On Tue, Jun 25, 2019 at 10:48:42AM +0200, Miro HronĨok wrote:
On 25. 06. 19 9:50, Pierre-Yves Chibon wrote:
> > > > > > I would say the scoping should happen (e.g. in copr) first,
then we'll
> > > > > > know what the scope (and hence feasibility) of this change
truly is.
> > > > >
> > > > > What will the scoping actually tell us? If it tells us that X
hundred packages
> > > > > need to add BR for python3-test, we'll just do that and
report the list to
> > > > > upstream. We can do that during the mass rebuild.
> > > >
> > > > If there would indeed be X hundred packages affected, would this
move
> > > > still make sense? The python3-test subpackage is even larger than
most
> > > > of the rest of python3 combined, and the vast majority of it is
> > > > irrelevant to other packages. Such usage would indicate to me that
> > > > some work needs to be done within the ecosystem to respect its
official
> > > > status as internal-only. (Perhaps, in that case, a move to python3-
> > > > devel could be considered instead.)
> > >
> > > Good questions. What number of affected packages do you think would be
crucial?
> > > I say X hundred, because I don't anticipate it will go to thousands.
However
> > > with 3000 Python packages, couple hundreds is IMHO not a big deal. Note
that
> > > this is build dependency, not a runtime one.
> >
> > Nevertheless, there has been a great deal of effort recently to shrink
> > buildroots and speed up build times. Having to add BR: python3-test to
> > packages would mean adding a download of ~9MiB and an installation of
> > ~3K files to every single affected package's build time. IMO this
> > needs to be fully scoped before consideration.
>
> Wait a minute, adding a BR python3-test would mean an additional 9MiB ok, but
> currently these files are part of python3-libs which *every packages* get.

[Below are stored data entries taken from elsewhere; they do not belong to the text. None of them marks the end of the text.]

over 24 atoms, and those with Pr, Nd or a noble gas.", "properties": {"work of separation": {"bar": "missed, with an error in a change of 1.18 J/m², against a bar of 0.45 and 1.44 for predicting no change", "least_change_taken_as_resolved": "1.45 J/m²"}, "contact potential": {"bar": "missed, with an error in a change of 0.41 eV, against a bar of 0.30 and 0.82 for predicting no change", "least_change_taken_as_resolved": "0.45 eV"}}}, "warnings": ["Nothing tests how far the two crystals would react in time, or whether this interface could be grown. Other faces, endings or oxygen contents can give very different values."], "substrate": {"formula": "Ti2O3", "space_group": "R-3c", "lattice_lengths_A": [5.09, 5.09, 13.769], "face": "(11-20)", "cells_in_the_ending": 1, "outer_planes_before_relaxing": "O₃, Ti₄ at 0.9 Å, O₃ at 1.8 Å, O₃ at 2.6 Å", "on_the_relaxed_bare_face": "each element's outermost atom lies at a depth of 0.0 Å for O and 0.8 Å for Ti", "bare_work_function_eV": 3.82}, "film": {"formula": "CuAl", "space_group": "C2/m", "lattice_lengths_A": [11.932, 4.062, 6.834], "face": "(10-1)", "cells_in_the_ending": 1, "outer_planes_before_relaxing": "CuAl, Al at 0.5 Å, Cu₃Al at 1.3 Å, Al at 2.1 Å", "on_the_relaxed_bare_face": "each element's outermost atom lies at a depth of 0.0 Å for Al and 0.3 Å for Cu", "note": "The lattice lengths are the unstrained crystal's, and the bare levels the strained film's.", "bare_work_function_eV": 4.57}, "fit": "3 cells of CuAl(10-1) on 3 of Ti₂O₃(11-20), with [101] along [1-102], in 121.4 Å² and 270 atoms; the film is strained by +5.0% and −3.1% in the plane and −0.1% along its normal", "values": {"work_of_separation_J_per_m2": 1.33, "shortest_distance_across_A": 1.78, "contact_potential_eV": 0.75}, "standard_errors": {"work_of_separation_J_per_m2": 0.01, "contact_potential_eV": 0.07, "shortest_distance_across_A": 0.03}, "definitions": {"work_of_separation_J_per_m2": "The energy to part the interface into two relaxed slabs, with the film still strained.", "shortest_distance_across_A": "The shortest distance between an atom of the substrate and one of the film.", "contact_potential_eV": "The film's work function less the substrate's, on the bare faces that join.", "standard_errors": "Rough allowances for tied endings, a field in a slab, charge in r²SCAN's bands or a semimetal's gap on the k-mesh. They aren't statistical, and leave out the method's own error."}, "search": ["the learned potential PET-MAD, with D3's dispersion, relaxed 30 placings of 3 pairs of endings, and has a work of separation of 1.69 J/m² for this one", "Ti₂O₃ ends, before relaxing and in one cell of its face, in O₃, Ti₄ at 0.9 Å, O₃ at 1.8 Å, O₃ at 2.6 Å", "CuAl ends, before relaxing and in one cell of its face, in CuAl, Al at 0.5 Å, Cu₃Al at 1.3 Å, Al at 2.1 Å"], "other_endings": ["in the same DFT with CuAl ending in Al, CuAl at 0.9 Å, Al at 1.3 Å, Cu₃Al at 2.1 Å, which ranks 0.04 J/m² behind: contact potential +0.62 eV and work of separation 1.30 J/m², with a bare work function of 4.44 eV for CuAl and Al–O nearest across (its joined cell's furthest atom, of Al, moved 1.35 Å; less sure, for a rearranged joined cell and a rearranged bare slab)", "in the same DFT with CuAl ending in Cu, Al at 0.3 Å, Cu₃Al at 1.1 Å, Al at 1.9 Å, which ranks 0.09 J/m² behind: contact potential +0.60 eV and work of separation 1.26 J/m², with a bare work function of 4.42 eV for CuAl and Al–O nearest across (its joined cell's furthest atom, of Cu, moved 2.72 Å; less sure, for a rearranged joined cell)", "another pair of endings ties with the first, in this ranking or in the potential's alone, so its values could have come first"], "bonding": "shortest distance across 1.78 Å (Al–O, the film's atom first); contacts within 1.17 times their covalent radii and 0.7 Å of both atoms' shortest: Al–O 5.8 per nm² at 1.78–2.02 Å, Cu–O 0.8 per nm² at 1.96 Å, Cu–Ti 7.4 per nm² at 2.60–3.35 Å, Al–Ti 2.5 per nm² at 2.73–3.19 Å", "structure": {"cell_A": [[6.145, 7.425, 0.0], [-10.204, 7.425, 0.0], [0.0, 0.0, 40.32]], "symbols": "O O O Ti Ti Ti Ti O O O O O O Ti Ti Ti Ti O O O O O O Ti Ti Ti Ti O O O O O O Ti Ti Ti Ti O O O O O O Ti Ti Ti Ti O O O O O O Ti Ti Ti Ti O O O O O O Ti Ti Ti Ti O O O O O O Ti Ti Ti Ti O O O O O O Ti Ti Ti Ti O O O O O O Ti Ti Ti Ti O O O O O O Ti Ti Ti Ti O O O O O O Ti Ti Ti Ti O O O O O O Ti Ti Ti Ti O O O O O O Ti Ti Ti Ti O O O O O O Ti Ti Ti Ti O O O Al Cu Al Cu Cu Al Cu Al Cu Al Al Cu Al Cu Cu Al Cu Al Cu Al Al Cu Al Cu Cu Al Cu Al Cu Al Al Cu Al Cu Cu Al Cu Al Cu Al Al Cu Al Cu Cu Al Cu Al Cu Al Al Cu Al Cu Cu Al Cu Al Cu Al Al Cu Al Cu Cu Al Cu Al Cu Al Al Cu Al Cu Cu Al Cu Al Cu Al Al Cu Al Cu Cu Al Cu Al Cu Al Al Cu Al Cu Cu Al Cu Al Cu Al Al Cu Al Cu Cu Al Cu Al Cu Al Al Cu Al Cu Cu Al Cu Al Cu Al", "substrate_atoms": 150, "positions_from_the_learned_potential_A": [[-4.93, 5.56, 7.33], [-2.56, 10.45, 7.5], [-1.14, 8.11, 7.5], [-6.39, 6.34, 8.15], [-2.88, 8.61, 8.37], [-2.77, 12.23, 8.15], [-0.82, 9.95, 8.37], [-0.8, 11.85, 8.95], [-8.35, 6.71, 8.95], [0.87, 9.28, 9.13], [-1.85, 9.28, 9.88], [-5.68, 6.73, 9.93], [-3.48, 11.83, 9.93], [-3.54, 9.99, 10.79], [-6.03, 4.86, 10.72], [-0.17, 8.57, 10.79], [-3.12, 13.7, 10.72], [-3.79, 8.09, 11.56], [0.09, 10.48, 11.56], [-7.65, 5.57, 11.69], [-4.93, 5.57, 12.33], [-2.6, 10.45, 12.49], [-1.11, 8.11, 12.49], [-6.56, 6.27, 13.29], [-2.95, 8.58, 13.29], [-2.6, 12.29, 13.29], [-0.76, 9.98, 13.29], [-0.75, 11.83, 14.06], [-8.4, 6.74, 14.09], [0.86, 9.26, 14.22], [-1.87, 9.3, 14.89], [-5.62, 6.75, 14.98], [-3.52, 11.88, 15.03], [-3.48, 10.02, 15.78], [-6.06, 4.91, 15.8], [-0.27, 8.55, 15.86], [-3.08, 13.76, 15.87], [-3.82, 8.17, 16.62], [0.11, 10.45, 16.48], [-7.64, 5.58, 16.61], [-4.93, 5.59, 17.37], [-2.74, 10.53, 17.54], [-1.23, 8.13, 17.53], [-6.41, 6.31, 18.56], [-3.06, 8.64, 18.45], [-2.74, 12.34, 18.49], [-0.88, 10.12, 18.14], [-0.81, 11.89, 18.84], [-8.38, 6.73, 18.76], [-4.74, 9.29, 19.18], [-4.23, 12.99, 7.33], [2.19, 3.03, 7.5], [-6.58, 8.11, 7.5], [4.51, 6.34, 8.15], [-8.33, 8.61, 8.37], [1.99, 4.8, 8.15], [-6.27, 9.95, 8.37], [-6.25, 11.85, 8.95], [2.55, 6.71, 8.95], [-4.58, 9.28, 9.13], [-7.3, 9.28, 9.88], [5.22, 6.73, 9.93], [1.28, 4.41, 9.93], [1.22, 2.56, 10.79], [-5.34, 12.29, 10.72], [-5.62, 8.57, 10.79], [1.63, 6.27, 10.72], [-9.24, 8.09, 11.56], [-5.36, 10.48, 11.56], [3.25, 5.57, 11.69], [-4.23, 12.99, 12.33], [2.15, 3.02, 12.49], [-6.56, 8.11, 12.49], [4.34, 6.27, 13.29], [-8.4, 8.58, 13.29], [2.15, 4.87, 13.29], [-6.21, 9.98, 13.29], [-6.21, 11.83, 14.08], [2.5, 6.74, 14.07], [-4.58, 9.3, 14.21], [-7.31, 9.29, 14.88], [5.26, 6.75, 15.02], [1.24, 4.42, 15.01], [1.28, 2.58, 15.84], [-5.4, 12.37, 15.83], [-5.7, 8.54, 15.83], [1.65, 6.31, 15.81], [-9.25, 8.17, 16.61], [-5.35, 10.47, 16.48], [3.18, 5.57, 16.65], [-4.27, 13.05, 17.42], [2.22, 3.09, 17.52], [-6.58, 8.14, 17.45], [4.62, 6.39, 18.8], [-8.26, 8.67, 18.52], [2.1, 4.94, 18.4], [-6.14, 10.22, 18.25], [-6.24, 11.97, 18.95], [2.54, 6.77, 19.04], [0.3, 2.24, 19.22], [0.52, 5.56, 7.33], [-3.26, 3.03, 7.5], [4.31, 8.11, 7.5], [-0.94, 6.34, 8.15], [2.57, 8.61, 8.37], [-3.46, 4.8, 8.15], [-1.52, 2.52, 8.37], [-1.5, 4.43, 8.95], [-2.9, 6.71, 8.95], [0.18, 1.85, 9.13], [-2.55, 1.86, 9.88], [-0.23, 6.73, 9.93], [-4.17, 4.41, 9.93], [1.91, 9.99, 10.79], [-0.58, 4.86, 10.72], [-0.86, 1.15, 10.79], [-3.82, 6.27, 10.72], [1.66, 8.09, 11.56], [-0.61, 3.05, 11.56], [-2.2, 5.57, 11.69], [0.52, 5.57, 12.33], [-3.3, 3.02, 12.49], [4.34, 8.11, 12.49], [-1.11, 6.27, 13.29], [2.5, 8.58, 13.29], [-3.3, 4.87, 13.29], [-1.45, 2.56, 13.29], [-1.46, 4.41, 14.09], [-2.94, 6.74, 14.09], [0.17, 1.86, 14.24], [3.61, 9.26, 14.9], [-0.22, 6.73, 15.02], [-4.16, 4.41, 15.05], [1.97, 9.96, 15.8], [-0.58, 4.84, 15.84], [-0.94, 1.13, 15.89], [-3.81, 6.31, 15.85], [1.6, 8.13, 16.67], [-0.61, 3.01, 16.59], [-2.17, 5.59, 16.8], [0.55, 5.64, 17.34], [-3.33, 2.93, 17.57], [4.44, 8.03, 17.6], [-1.03, 6.26, 18.43], [2.2, 8.68, 18.59], [-3.3, 4.8, 18.31], [-1.5, 2.46, 18.37], [-1.38, 4.33, 18.98], [-2.92, 6.76, 19.09], [0.52, 9.41, 19.21], [-0.67, 6.02, 32.99], [0.92, 8.02, 32.72], [2.54, 9.97, 32.24], [3.48, 7.76, 31.89], [-1.14, 2.26, 31.66], [1.96, 5.94, 32.07], [0.44, 4.18, 31.65], [1.36, 1.99, 31.04], [2.99, 3.98, 30.59], [4.64, 5.82, 30.35], [4.03, 8.53, 29.66], [-0.45, 3.15, 29.44], [1.24, 5.16, 29.2], [2.07, 2.89, 28.5], [3.64, 4.8, 28.32], [0.57, 1.08, 28.43], [5.2, 6.73, 28.16], [2.68, 6.96, 27.56], [-1.8, 1.53, 27.26], [-0.15, 3.51, 27.06], [2.66, 3.64, 26.28], [0.9, 8.1, 26.08], [-3.57, 2.67, 25.78], [3.43, 7.84, 25.19], [-1.12, 2.34, 24.96], [1.94, 6.04, 24.96], [0.43, 4.23, 24.79], [1.24, 1.99, 23.97], [2.96, 3.99, 23.87], [4.6, 6.01, 23.67], [3.99, 8.68, 22.99], [-0.53, 3.14, 22.45], [1.2, 5.1, 22.41], [2.16, 2.86, 21.58], [3.66, 4.86, 21.61], [0.27, 1.37, 20.92], [5.13, 6.84, 21.47], [2.55, 6.94, 20.91], [3.96, 8.91, 20.65], [0.12, 4.05, 20.12], [-4.08, 8.49, 32.99], [-2.49, 10.49, 32.72], [-0.86, 12.44, 32.24], [0.08, 10.24, 31.89], [-4.54, 4.73, 31.66], [-1.44, 8.41, 32.07], [-2.97, 6.66, 31.65], [-2.04, 4.47, 31.04], [-0.41, 6.45, 30.59], [1.24, 8.3, 30.35], [0.63, 11.01, 29.66], [-3.85, 5.62, 29.44], [-2.16, 7.64, 29.2], [-1.33, 5.36, 28.5], [0.24, 7.27, 28.32], [-2.83, 3.56, 28.43], [1.8, 9.2, 28.16], [-0.73, 9.43, 27.56], [-5.2, 4.01, 27.26], [-3.56, 5.98, 27.06], [-0.74, 6.12, 26.28], [-2.5, 10.57, 26.08], [-6.97, 5.15, 25.78], [0.05, 10.35, 25.12], [-4.52, 4.8, 25.01], [-1.44, 8.55, 24.96], [-2.96, 6.74, 24.83], [-2.1, 4.44, 24.14], [-0.41, 6.49, 23.95], [1.18, 8.46, 23.72], [0.61, 11.08, 22.84], [-3.87, 5.6, 22.78], [-2.17, 7.64, 22.43], [-1.35, 5.39, 21.88], [0.19, 7.24, 21.66], [-2.94, 3.7, 21.3], [1.75, 9.2, 21.58], [-0.64, 9.3, 20.77], [-5.19, 4.23, 20.47], [-3.93, 6.3, 20.49], [2.73, 3.54, 32.99], [4.32, 5.54, 32.72], [5.94, 7.5, 32.24], [-3.33, 12.71, 31.89], [-7.94, 7.21, 31.66], [-4.84, 10.89, 32.07], [-6.37, 9.13, 31.65], [-5.44, 6.94, 31.04], [-3.81, 8.93, 30.59], [-2.16, 10.77, 30.35], [-2.78, 13.48, 29.66], [-7.25, 8.1, 29.44], [-5.56, 10.11, 29.2], [-4.73, 7.84, 28.5], [-3.16, 9.74, 28.32], [-6.23, 6.03, 28.43], [-1.6, 11.68, 28.16], [-4.13, 11.91, 27.56], [-8.6, 6.48, 27.26], [-6.96, 8.46, 27.06], [-4.14, 8.59, 26.28], [4.3, 5.62, 26.08], [-0.17, 0.2, 25.78], [-3.34, 12.81, 25.15], [-7.96, 7.34, 24.99], [-4.88, 11.03, 25.0], [-6.38, 9.23, 24.82], [-5.51, 6.95, 24.31], [-3.69, 9.1, 23.98], [-2.14, 11.06, 23.62], [-2.91, 13.79, 22.98], [-7.23, 8.15, 22.66], [-5.53, 10.2, 22.43], [-4.67, 7.9, 22.14], [-3.1, 9.78, 21.53], [-6.3, 6.13, 21.67], [-1.61, 11.68, 21.31], [-4.07, 12.1, 20.9], [-8.57, 6.75, 20.73], [-6.1, 8.53, 20.3]], "relaxed_positions_A": [[-4.93, 5.56, 7.33], [-2.56, 10.45, 7.5], [-1.14, 8.11, 7.5], [-6.39, 6.34, 8.15], [-2.88, 8.61, 8.37], [-2.77, 12.23, 8.15], [-0.82, 9.95, 8.37], [-0.8, 11.85, 8.95], [-8.35, 6.71, 8.95], [0.87, 9.28, 9.13], [-1.85, 9.28, 9.88], [-5.68, 6.73, 9.93], [-3.48, 11.83, 9.93], [-3.54, 9.99, 10.79], [-6.03, 4.86, 10.72], [-0.17, 8.57, 10.79], [-3.12, 13.7, 10.72], [-3.79, 8.09, 11.56], [0.09, 10.48, 11.56], [-7.65, 5.57, 11.69], [-4.93, 5.57, 12.33], [-2.6, 10.45, 12.49], [-1.11, 8.11, 12.49], [-6.56, 6.27, 13.29], [-2.95, 8.58, 13.29], [-2.6, 12.29, 13.29], [-0.76, 9.98, 13.29], [-0.75, 11.82, 14.06], 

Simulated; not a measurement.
{"formula": "NaCu3F7", "space_group": "C2/c", "property": "magnetic ground state among collinear orders", "method": {"name": "r²SCAN+U (U = 3 eV on Cu)", "program": "dft", "known_error": "It can choose the wrong order, or give one to a crystal that really has none, and on three antiferromagnets of divalent Cu in our tests, r²SCAN with a U made the strongest coupling 1.3 to 1.9 times the measured one. Its competing phases and elements may have used one too. Put on one zero, their energies agreed within 0.13 meV per atom in nine of ten, but about one magnetic run in fifty ended in another state."}, "notes": ["The moments are spins alone, and a site's is that within a sphere whose radius is about 0.4 of its atom's shortest bond.", "A label such as Cu1 counts that element's sites, in the structure's order.", "In our tests on five chlorides and bromides, the gap in r²SCAN with a U was up to 1.5 eV too narrow. We have tested no fluoride, whose gap may be several eV too narrow."], "caution": "Some of these results are doubtful; see the notes after them.", "structure": {"cell": {"a": 12.084, "b": 7.282, "c": 6.899, "beta": 120.87}, "sites": [["Na", "4a", 0, 0, 0], ["Cu", "4b", 0, 0.5, 0], ["Cu", "4c", 0.25, 0.25, 0], ["Cu", "4d", 0.25, 0.25, 0.5], ["F", "4e", 0, 0.3907, 0.25], ["F", "8f", 0.0952, 0.292, 0.0003], ["F", "8f", 0.156, 0.0332, 0.3956], ["F", "8f", 0.1699, 0.2997, 0.6788]], "relaxed_in": "r²SCAN+U (U = 3 eV on Cu)", "starting_structure": "a measured one from the Crystallography Open Database"}, "values": {"magnetic_order": "antiferromagnetic", "kind_of_order_is_decided_in_this_method": true, "net_moment_μB_per_formula_unit": 0.0, "site_moments_μB": {"Cu1": [0.79, -0.79], "Cu2": [0.8, -0.8], "Cu3": [0.78, -0.78], "F3": [0.05, -0.05]}, "list_of_orders": [{"order": "the ground state's order (spins opposed in all of the Cu1–Cu1 pairs at 3.45 Å, all of the Cu2–Cu3 pairs at 3.45 Å, all of the Cu1–Cu2 pairs at 3.53 Å and all of the Cu1–Cu3 pairs at 3.53 Å)", "energy_meV_per_magnetic_atom": -18.2}, {"order": "spins opposed in all of the Cu1–Cu1 pairs at 3.45 Å, half of the Cu2–Cu3 pairs at 3.45 Å, all of the Cu1–Cu2 pairs at 3.53 Å and half of the Cu1–Cu3 pairs at 3.53 Å", "energy_meV_per_magnetic_atom": -15.9}, {"order": "spins opposed in none of the Cu1–Cu1 pairs at 3.45 Å, all of the Cu2–Cu3 pairs at 3.45 Å, all of the Cu1–Cu2 pairs at 3.53 Å and none of the Cu1–Cu3 pairs at 3.53 Å", "energy_meV_per_magnetic_atom": -14.5}, {"order": "parallel spins", "energy_meV_per_magnetic_atom": 0}]}, "ground_state": {"method": "r²SCAN+U", "program": "dft", "energy_above_hull_meV_per_atom": 4}, "notes_on_the_results": {"notes": ["By their coarse meshes of k-points, the list's energies can be several meV off.", "Spins are opposed in all of the Cu1–Cu1 pairs at 3.45 Å and in all of the Cu2–Cu3 pairs at 3.45 Å.", "This is the lowest state found from 38 collinear starts. The list's distances and energies, per Cu, are from rougher runs with fewer k-points, on the structure relaxed from parallel spins. With the full k-points, and relaxed only where that promised a gain, this state lies 18.3 meV per Cu below parallel spins. Relaxing this order promised next to no gain, so its structure is the one to which the parallel start relaxed. The list leaves out further states, from −14.0 up.", "The electrons with a U may settle in several states, and this is the lowest that a search found in this cell."]}}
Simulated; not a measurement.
{"formula": "CaZrV2O8", "space_group": "I-4m2", "property": "point defect", "of": {"defect": "Ca vacancy"}, "method": {"name": "r²SCAN supercell at one k-point, searched from several starting structures in PBEsol, corrected for its size, and set against HSE06's band edges", "program": "VASP 6.6.1, with our DFT code for the band edges and the permittivity, and pydefect 0.10.1 for the correction"}, "notes": ["Charges from +4 to −2 were calculated, in a supercell of 72 atoms whose images lie 9.9 Å apart. There, at one mean-value k-point, away from Γ, VASP relaxed 50 defect structures with PBEsol, and then, with r²SCAN, the best at each charge that the defect held. A relaxation stops, often at its first step in the second functional, once it is predicted to gain under 4 meV more in the first or 8 meV in the second, and that gain is counted. One that runs out of steps may have up to 50 meV left. The size correction (after Kumagai and Oba) uses a static permittivity of 13 to 21 by axis.", "At a charge of 0 or above, the vacancy's holes can bond the anions around it in many ways. So further starting structures brought those anions together, or moved one towards the empty site. The most promising new structures, if any, were also relaxed in r²SCAN, and count where it finds them clearly lower. A still lower one isn't ruled out.", "Only the nearest neighbours are listed, so longer bonds may be left out. In such a compound of V, HSE06's gap may be too wide as well as too narrow, and the levels' depths err with it. The edges' error also passes into the formation energies of charged states, and of those with a shallow or localised carrier.", "The remaining notes are on the crystal's structure and ground state.", "In our tests on thirteen oxides of pentavalent V, the gap in r²SCAN was from 13% narrower than the measured one to 30% wider, and more often wider."], "structure": {"cell": {"a": 7.011, "c": 6.143}, "sites": [["Ca", "2a", 0, 0, 0], ["Zr", "2c", 0, 0.5, 0.25], ["V", "2b", 0, 0, 0.5], ["V", "2d", 0, 0.5, 0.75], ["O", "8i", 0.1964, 0, 0.6649], ["O", "8i", 0.3219, 0, 0.0612]], "relaxed_in": "r²SCAN", "starting_structure": "a calculated one from the Materials Project"}, "values": {"host_band_gap_eV": 3.98, "stable_charges": [4, 3, 0, -2], "further_charges_may_be_stable": true, "transition_levels": [{"charges": "+4/+3", "above_valence_band_eV": 0.73, "below_conduction_band_eV": 3.25}, {"charges": "+3/0", "above_valence_band_eV": 1.17, "below_conduction_band_eV": 2.81}, {"charges": "0/-2", "above_valence_band_eV": 1.53, "below_conduction_band_eV": 2.45}], "formation_energy_with_fermi_level_at_valence_band_top_eV": {"+4": -0.03, "+3": 0.7, "+2": 1.93, "0": 4.21, "-2": 7.27}, "formation_energy_with_fermi_level_in_mid_gap_eV": 3.29, "growth_for_these_energies": {"favours_the_defect": "most", "chemical_potentials_from_elements_at_0_K_eV": {"Ca": -6.77}, "in_equilibrium_with": ["O₂ gas at 1000 K and 1 bar", "solid ZrV₂O₇ from the Materials Project"]}, "opposite_growth": {"chemical_potentials_from_elements_at_0_K_eV": {"Ca": -5.48}, "in_equilibrium_with": ["solid ZrO₂ from the Materials Project", "solid Ca₂V₂O₇ from the Materials Project", "solid V₆O₁₁ from the Materials Project"], "adds_to_formation_energy_eV": 1.29}, "unpaired_electrons": {"+4": 0, "+3": 1, "0": 0, "-2": 0}, "capture_of_a_carrier": {"charge_before": 3, "captures": "electron", "zero_phonon_line_eV": 2.75, "relaxation_energy_eV": 1.93, "mean_phonon_energy_meV": 44, "huang_rhys_factor": null, "classical_barrier_to_nonradiative_capture_eV": 0.09, "emission_peak_if_radiative_eV": 0.82, "emission_width_at_300_K_eV": 0.82}}, "ground_state": {"method": "r²SCAN", "program": "our DFT code", "energy_above_hull_meV_per_atom": 0, "magnetic_order": "none"}, "notes_on_the_results": {"notes": ["Aligned by the mean electrostatic potential, HSE06's valence-band top lies 0.67 eV below r²SCAN's, and its conduction-band bottom 0.45 eV above r²SCAN's, whose gap is 2.86 eV with the supercell's settings. Unless it is said below, a deep level stays put while those edges move, so its depth changes by that edge's shift.", "The level (+3/0) is where those two charges cross, but the charge +1 may be stable between them, since its electron might trap itself in so polar a crystal, and no distortion that would trap it was calculated. The charge of 0 may not be stable at all, since the state at a charge of +1 may lie lower. The level (0/−2) takes more than one electron at once (negative U), and there the charge −1 lies 0.46 eV higher with its hole self-trapped (and its self-interaction taken out).", "At a charge of −2, its 8 nearest O (at first 2.29 to 2.48 Å away) move about 0.05 Å outwards. At a charge of 0, one O atom nearby moves 1.5 Å, and then has 1 O at 1.46 Å, while 2 other O atoms move 0.8 to 1.3 Å. At a charge of +3, with one unpaired electron and 82% of the atoms' spin on two O, one O atom nearby moves 2.6 Å, into the empty site, and then has 1 O at 1.19 Å, while 3 other O atoms move 1.5 to 2.1 Å towards the site. At a charge of +4, one O atom nearby moves 2.5 Å, into the empty site, and then has 2 O at 1.35 to 1.45 Å, while 3 other O atoms move 1.4 to 2.2 Å towards the site, and 4 atoms have between them formed 3 O–O bonds of 1.35 to 1.47 Å.", "At a charge of +2 it or the atoms near it can rearrange, but the best such structure that was found misses being stable by 0.06 eV where it comes nearest: one O atom nearby moves 2.3 Å, into the empty site, and then has 2 O at 1.38 to 1.50 Å, while one other O atom moves 1.8 Å towards the site.", "At a charge of +3 the defect can capture an electron from the conduction-band bottom, which frees 2.75 eV. The atoms then move, by 9.1 amu^½ Å in mass-weighted distance, and give 1.93 eV to phonons, so the emission peaks at 0.82 eV. Of that relaxation, 0.34 eV is the correction for the cell's size, mostly for the ions' polarisation beyond it. The motion and its forces are only those within the cell. By the forces that set off that motion, the phonons' mean energy is 44 meV, and so the Huang–Rhys factor is 44. That makes the band 0.68 eV wide at half its height in the cold, and 0.82 eV at 300 K. The two states' parabolas cross 0.09 eV up, which is the classical barrier to capture without light. Any error in HSE06's gap passes into these energies. This capture is at the level (+3/+2), 1.23 eV above the valence-band top and 2.75 eV below the conduction-band bottom. That isn't among the levels above, since the state at a charge of +2 misses being stable by 0.06 eV where it comes nearest. In that state, one O atom nearby moves 2.3 Å, into the empty site, and then has 2 O at 1.38 to 1.50 Å, while one other O atom moves 1.8 Å towards the site. Stiff modes rule the phonons' mean energy, and far softer ones the atoms' motion, so that Huang–Rhys factor can't be trusted. In our tests in GaN, this method's emission peaks were 0.15 to 0.9 eV too low.", "These further numbers aren't settled. A state at a charge of +1 isn't counted, since this method can't put a further, loosely held hole on the same footing as the trapped first one. If it is counted, then by r²SCAN's own states, at +4, +3, +2, +1, 0, −1 and −2, without the trapped one, (+3/0) lies 1.17 eV above the valence-band top, and the metastable (+2/+1) lies 1.18 eV above the valence-band top.", "With the Fermi level at the valence-band top, the formation energy is 6.20 eV at a charge of −1. By these runs that charge is never stable.", "O₂ is taken as no richer than at 1000 K and 1 bar, and all else is at 0 K. With the Fermi level less than 0.01 eV above the valence-band top, or less than 0.35 eV below the conduction-band bottom, its energy is below zero, so it would form until it had pushed the Fermi level back."], "on_the_method": {"known_error": "This sort of defect wasn't checked systematically, but donors' levels deeper than 0.1 eV were 0.4 eV from measured ones on average, and anion vacancies' 0.6 eV; formation energies were 0.5 eV off for Schottky and Frenkel pairs, nearly all in halides, and a like calculation of neutral oxygen vacancies was 0.8 eV off."}}, "run_times": {"this_property": ["Our DFT code, r²SCAN single point (12 atoms, 4×4×4 k-mesh): 4 s on 4 vCPUs (AMD EPYC 9R45).", "Our DFT code, HSE06 single point with band energies (12 atoms, 4×4×4 k-mesh, bands at 1 k-point): 28 s on 16 vCPUs (AMD EPYC).", "Our DFT code, r²SCAN single point with band energies (12 atoms, 5×5×5 k-mesh, bands at 4 k-points): 8 s on 4 vCPUs (AMD EPYC).", "Our DFT code, r²SCAN DFPT Γ-point phonons, permittivity and Born charges with their ground state (12 atoms, 5×5×5 k-mesh, further k-points of its own for the field's response): 1.8 min on 4 vCPUs (Intel Xeon Platinum 8488C).", "pydefect, finite-size charge corrections, 63 runs: 2 to 3 s each on 4 vCPUs, summing to 2.3 min.", "Its runs, timed or not, include those on the perfect crystal, and any on an element, but not those behind its hull of competing phases."]}}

> In other words, for the packages that require python3-test the amount of data
> downloaded doesn't change while for all the packages that do *not* require
> python3-test, the amount of data is reduced.
> This sounds like a win to me :)
Unfortunately, this is not correct.
python3-test already is large.
We just move a small bit of python3-libs (test.support) and we move it to
python3-test for consistency.
test.support is 396K installed (for Python 3.8).
Arf, then it's a lesser win than I thought.
Have you considered doing a python3-test-support subpackage? This would allow
the separate package and thus give you the information you're looking for as
well as avoid downloading the entire python3-test for these few files.